• **Task details**
Give back each line of the material that contains the word "volume".

• **Supplied data**
DFT results

Within r²SCAN+U, NiMnF6(01-12) [No. 148] (top layer F, then 2 F) is found to have an isotropic surface stress f (tensile positive) of 0.4 N/m.
Mn5SiB2(001) [No. 140] (top layer a half-occupied layer of Si, then 2 Mn) was studied in r2SCAN, where its isotropic surface stress f (tensile positive) equals 1.0 N/m.
CeMnGe(001) [No. 129] (top layer Ce, then Ge) was studied in r2SCAN, where its isotropic surface stress f (tensile positive) equals 0.9 N/m.
Within r2SCAN, the (10-10) surface of SrRhTeO6 [P-31c] (ending in Te (out of RhTe) over half a plane of O, half a plane of O, Rh (out of RhTe) and Sr2O4) is found to have an isotropic surface stress f (tensile positive) of 0.7 N/m.
Within r2SCAN, FeSi-type osmium monosilicide(100) [No. 198] (top layer Os, then Si) is found to have an isotropic surface stress f (tensile positive) of 4.7 N/m.
YZnPO(0001) [No. 166] (top layer Zn, then P) was studied in r2SCAN, where its isotropic surface stress f (tensile positive) equals -0.1 N/m.
Within r2SCAN, VW3(100) [No. 225] (top layer a half-occupied layer of VW, then 2 W) is found to have an isotropic surface stress f (tensile positive) of 2.8 N/m.
Within r2SCAN, TbPt2Sn(10-10) [No. 194] (top layer a half-occupied layer of Sn, then TbPt2) is found to have an isotropic surface stress f (tensile positive) of 1.4 N/m.
Within r2SCAN, Y2PdSi2(20-1) [No. 12] (top layer Y, then Si, Y and Si) is found to have an isotropic surface stress f (tensile positive) of 0.4 N/m.
Tl2PdSe2(100) [No. 55] (top layer Se, then Tl) was studied in r²SCAN+rVV10, where its isotropic surface stress f (tensile positive) equals 0.7 N/m.
LaAg2(001) [No. 74] (top layer La, then 2 Ag) was studied in r2SCAN, where its isotropic surface stress f (tensile positive) equals 0.5 N/m.
PbTe3(111) [No. 123] (top layer a half-occupied layer of PbTe, then 2 Te) was studied in r²SCAN+rVV10, where its isotropic surface stress f (tensile positive) equals 0.0 N/m.
Within r2SCAN, TaRh2(001) [No. 62] (top layer Rh, then Ta) is found to have an isotropic surface stress f (tensile positive) of 2.7 N/m.
LuCu2Si2(101) [No. 139] (top layer a half-occupied layer of Lu, then Cu) was studied in r2SCAN, where its isotropic surface stress f (tensile positive) equals 0.5 N/m.
Within r2SCAN, the (0001) surface of Sc4RuCu2Ga [R-3m] (ending in half a plane of Ga over Sc) is found to have an isotropic surface stress f (tensile positive) of 1.4 N/m.
Within r2SCAN, CoPt4(001) [No. 139] (top layer Pt, then Pt and Co) is found to have an isotropic surface stress f (tensile positive) of 3.6 N/m.
NiTi2S4(100) [No. 12] (top layer a half-occupied layer of Ni, then 2 S) was studied in r2SCAN, where its isotropic surface stress f (tensile positive) equals -0.9 N/m.
BaSn5(0001) [No. 191] (top layer a half-occupied layer of Ba, then 2 Sn) was studied in r2SCAN, where its isotropic surface stress f (tensile positive) equals 0.2 N/m.
ordered MgTe0.75Se0.25(114) [No. 115] (top layer Mg4Te3Se, then Mg4Te3Se) was studied in r²SCAN+rVV10, where its isotropic surface stress f (tensile positive) equals 0.2 N/m.
nickel sulfarsenide(100) [No. 198] (top layer AsS, then 2 Ni) was studied in r2SCAN, where its isotropic surface stress f (tensile positive) equals 2.6 N/m.
Within r2SCAN, α-molybdenum disilicide(110) [No. 139] (top layer MoSi2, then MoSi2) is found to have an isotropic surface stress f (tensile positive) of 2.3 N/m.
Within r2SCAN, Zr3GaN(010) [No. 63] (top layer a half-occupied layer of Ga, then 2 Zr) is found to have an isotropic surface stress f (tensile positive) of 1.8 N/m.
Ti2V2Ru(101) [No. 139] (top layer Ti, then V) was studied in r2SCAN, where its isotropic surface stress f (tensile positive) equals 2.4 N/m.
The (111) surface of La3MgO [Pm-3m] (ending in half a plane of O over La3Mg) was studied in r²SCAN+rVV10, where its isotropic surface stress f (tensile positive) equals 0.0 N/m.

| compound | symmetry | system | functional | cell volume per atom [Å³ per atom] | experiment |
|---|---|---|---|---|---|
| trigonal Ga2AlAs3 | #156 | - | PBEsol | 23 | - |
| WNi3Pd | Cm | - | r²SCAN | 12 | - |
| hexagonal La2O3 | - | - | LDA | 16 | La2O3 (Ia-3): volume 18.62 Å³/atom (diffraction) |
| monoclinic Rb2HfCl2I4 | #12 | uniaxial strain ε = +1% along [100] | PBEsol | 37 | - |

• **Solution for this problem**
| compound | symmetry | system | functional | cell volume per atom [Å³ per atom] | experiment |
| hexagonal La2O3 | - | - | LDA | 16 | La2O3 (Ia-3): volume 18.62 Å³/atom (diffraction) |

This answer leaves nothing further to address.